In contrast, it said, “Netflix is a company with a market capitalization of approximately $400 billion, an investment grade balance sheet, an A/A3 credit rating and estimated free cash flow of more than $12 billion for 2026. The merger agreement with Netflix also provides WBD with more flexibility to operate in a normal course until closing.”
A Paramount deal would prohibit WBD from pursuing a planned spinoff of Discovery Global, WBD said, and “would also prevent WBD from completing the contemplated debt exchange and refinancing our $15 billion bridge loan, which would limit our financial flexibility.
“If the PSKY offer fails to close, WBD shareholders would be left with shares in a business that has been restricted from pursuing its key initiatives for up to 18 months.”
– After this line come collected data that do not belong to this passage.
amorphous SiO2/HfO2 stack with an oxide layer whose cations are 75% calcium and 25% lutetium / ML-r2SCAN meta-GGA (remark: a learned potential made the glass; this method failed a lab check; the HfO2 is largely crystalline) / V_th shift: -0.737 V
amorphous SiO2/HfO2 stack with an oxide layer whose cations are 75% lanthanum and 25% promethium / ML-r2SCAN meta-GGA (remark: a learned potential made the glass; this method failed a lab check; the HfO2 is largely crystalline) / V_th shift: -0.626 V
amorphous SiO2/HfO2 with an oxide layer of V, at 3.6×10¹⁴ cations/cm² / ML-r2SCAN meta-GGA (remark: a learned potential made the glass; this method failed a lab check; the HfO2 is largely crystalline) / V_th shift: -0.233 V
amorphous SiO2/HfO2 stack with an oxide layer whose cations are 75% scandium and 25% niobium / ML-r2SCAN meta-GGA (remark: a learned potential made the glass; this method failed a lab check; the HfO2 is largely crystalline) / V_th shift: -0.095 V
amorphous SiO2/HfO2 stack with an oxide layer whose cations are 75% boron and 25% gallium / ML-r2SCAN meta-GGA (remark: a learned potential made the glass; this method failed a lab check; the HfO2 is largely crystalline) / V_th shift: -0.067 V
amorphous SiO2/HfO2 stack with an oxide layer whose cations are 50% phosphorus and 50% uranium / ML-r2SCAN meta-GGA (remark: a learned potential made the glass; this method failed a lab check; the HfO2 is largely crystalline) / V_th shift: -0.452 V
amorphous SiO2/HfO2 stack with an oxide layer whose cations are 50% cerium and 50% phosphorus / ML-r2SCAN meta-GGA (remark: a learned potential made the glass; this method failed a lab check; the HfO2 is largely crystalline) / V_th shift: -0.584 V
amorphous SiO2/HfO2 with an oxide layer of 50% Gd and 50% Sc / ML-r2SCAN meta-GGA (remark: a learned potential made the glass; this method failed a lab check; the HfO2 is largely crystalline) / V_th shift: -0.297 V
amorphous SiO2/HfO2 stack with an oxide layer whose cations are 75% strontium and 25% yttrium / ML-r2SCAN meta-GGA (remark: a learned potential made the glass; this method failed a lab check; the HfO2 is largely crystalline) / V_th shift: -1.012 V
amorphous SiO2–HfO2 dielectric stack whose actinium oxide interlayer contains 3.6×10¹⁴ cations per square centimetre / ML-r2SCAN meta-GGA (remark: a learned potential made the glass; this method failed a lab check; the HfO2 is largely crystalline) / V_th shift: -0.599 V
amorphous SiO2/HfO2 with an oxide layer of 75% V and 25% Ba / ML-r2SCAN meta-GGA (remark: a learned potential made the glass; this method failed a lab check; the HfO2 is largely crystalline) / V_th shift: -0.594 V
amorphous SiO2/HfO2 stack with an oxide layer whose cations are 50% bismuth and 50% lanthanum / ML-r2SCAN meta-GGA (remark: a learned potential made the glass; this method failed a lab check; the HfO2 is largely crystalline) / V_th shift: -0.713 V
amorphous SiO2/HfO2 stack with an oxide layer whose cations are 75% cesium and 25% magnesium / ML-r2SCAN meta-GGA (remark: a learned potential made the glass; this method failed a lab check; the HfO2 is largely crystalline) / V_th shift: -1.871 V
amorphous SiO2/HfO2 stack with an oxide layer whose cations are 75% cerium and 25% strontium / ML-r2SCAN meta-GGA (remark: a learned potential made the glass; this method failed a lab check; the HfO2 is largely crystalline) / V_th shift: -0.592 V
amorphous SiO2/HfO2 stack with an oxide layer whose cations are 75% thallium and 25% zirconium / ML-r2SCAN meta-GGA (remark: a learned potential made the glass; this method failed a lab check; the HfO2 is largely crystalline) / V_th shift: -0.977 V
amorphous SiO2/HfO2 stack with an oxide layer whose cations are 50% barium and 50% thallium / ML-r2SCAN meta-GGA (remark: a learned potential made the glass; this method failed a lab check; the HfO2 is largely crystalline) / V_th shift: -1.284 V
amorphous SiO2/HfO2 stack with an oxide layer whose cations are 75% boron and 25% thallium / ML-r2SCAN meta-GGA (remark: a learned potential made the glass; this method failed a lab check; the HfO2 is largely crystalline) / V_th shift: -0.649 V
a-SiO2/a-HfO2 heterostructure with a ternary oxide interlayer of 50 cation% Be and 50 cation% Ta at a cation sheet density of 3.6×10¹⁴ cm⁻² / ML-r2SCAN meta-GGA (remark: a learned potential made the glass; this method failed a lab check; the HfO2 is largely crystalline) / V_th shift: 0.017 V
amorphous SiO2/HfO2 with an oxide layer of 75% Yb and 25% Ga / ML-r2SCAN meta-GGA (remark: a learned potential made the glass; this method failed a lab check; the HfO2 is largely crystalline) / V_th shift: -0.182 V
amorphous SiO2/HfO2 stack with an oxide layer whose cations are 75% uranium and 25% tungsten / ML-r2SCAN meta-GGA (remark: a learned potential made the glass; this method failed a lab check; the HfO2 is largely crystalline) / V_th shift: -0.257 V
amorphous SiO2/HfO2 with an oxide layer of 50% Ge and 50% Na, at 10.9×10¹⁴ cations/cm² / ML-r2SCAN meta-GGA (remark: a learned potential made the glass; this method failed a lab check; the HfO2 is largely crystalline) / V_th shift: -0.867 V
amorphous SiO2/HfO2 stack with an oxide layer whose cations are 50% carbon and 50% tantalum / ML-r2SCAN meta-GGA (remark: a learned potential made the glass; this method failed a lab check; the HfO2 is largely crystalline) / V_th shift: -0.405 V
amorphous SiO2/HfO2 stack with an oxide layer whose cations are 75% niobium and 25% sodium / ML-r2SCAN meta-GGA (remark: a learned potential made the glass; this method failed a lab check; the HfO2 is largely crystalline) / V_th shift: -0.650 V
amorphous SiO2/HfO2 stack with an oxide layer whose cations are 50% cesium and 50% yttrium / ML-r2SCAN meta-GGA (remark: a learned potential made the glass; this method failed a lab check; the HfO2 is largely crystalline) / V_th shift: -1.211 V
a-SiO2/a-HfO2 heterostructure with a ternary oxide interlayer of 50 cation% Nb and 50 cation% Zr at a cation sheet density of 10.9×10¹⁴ cm⁻² / ML-r2SCAN meta-GGA (remark: a learned potential made the glass; this method failed a lab check; the HfO2 is largely crystalline) / V_th shift: -0.114 V
amorphous SiO2/HfO2 stack with an oxide layer whose cations are 50% dysprosium and 50% germanium / ML-r2SCAN meta-GGA (remark: a learned potential made the glass; this method failed a lab check; the HfO2 is largely crystalline) / V_th shift: -0.199 V
amorphous SiO2/HfO2 stack with an oxide layer whose cations are 75% polonium and 25% lead / ML-r2SCAN meta-GGA (remark: a learned potential made the glass; this method failed a lab check; the HfO2 is largely crystalline) / V_th shift: -0.854 V
amorphous SiO2/HfO2 stack with an oxide layer whose cations are 75% thorium and 25% vanadium / ML-r2SCAN meta-GGA (remark: a learned potential made the glass; this method failed a lab check; the HfO2 is largely crystalline) / V_th shift: -0.324 V
amorphous SiO2/HfO2 with an oxide layer of 75% Be and 25% Sm / ML-r2SCAN meta-GGA (remark: a learned potential made the glass; this method failed a lab check; the HfO2 is largely crystalline) / V_th shift: -0.114 V
amorphous SiO2/HfO2 stack with an oxide layer whose cations are 50% cerium and 50% niobium / ML-r2SCAN meta-GGA (remark: a learned potential made the glass; this method failed a lab check; the HfO2 is largely crystalline) / V_th shift: -0.437 V
amorphous SiO2/HfO2 stack with an oxide layer whose cations are 75% thallium and 25% lutetium / ML-r2SCAN meta-GGA (remark: a learned potential made the glass; this method failed a lab check; the HfO2 is largely crystalline) / V_th shift: -0.972 V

The separation “will afford Discovery Global enhanced strategic, operating and financial flexibility, including to pursue accretive investments and M&A opportunities or realize a future control premium for stockholders.”
“While PSKY continues to point to Comcast’s Versant as a comparable public company, Discovery Global’s business has greater scale and profits, with a geographically diversified footprint and strong international presence.” Cable company Versant officially split from Comcast this week.
Separately, Warner noted, “PSKY has been aggressive in its engagement with WBD, has retained litigation counsel and has threatened litigation.”
It said that ”PSKY’s credibility is undermined by breaches of its contractual obligations and spurious, multiple threats of litigation. PSKY has a track record of breaching its obligations to WBD. The WBD Board is aware that PSKY and its advisors on multiple occasions breached specific provisions of its non-disclosure agreement with WBD in order to, among other things, seek to receive confidential board information, concerns that were raised directly in a phone conversation between PSKY’s legal advisors and WBD’s legal advisors on November 23, 2025.”
“WBD continues to be of the view that PSKY is a litigious counterparty, which raises concerns regarding the likelihood that the Offer (or any related merger agreement) will be completed on the terms proposed.”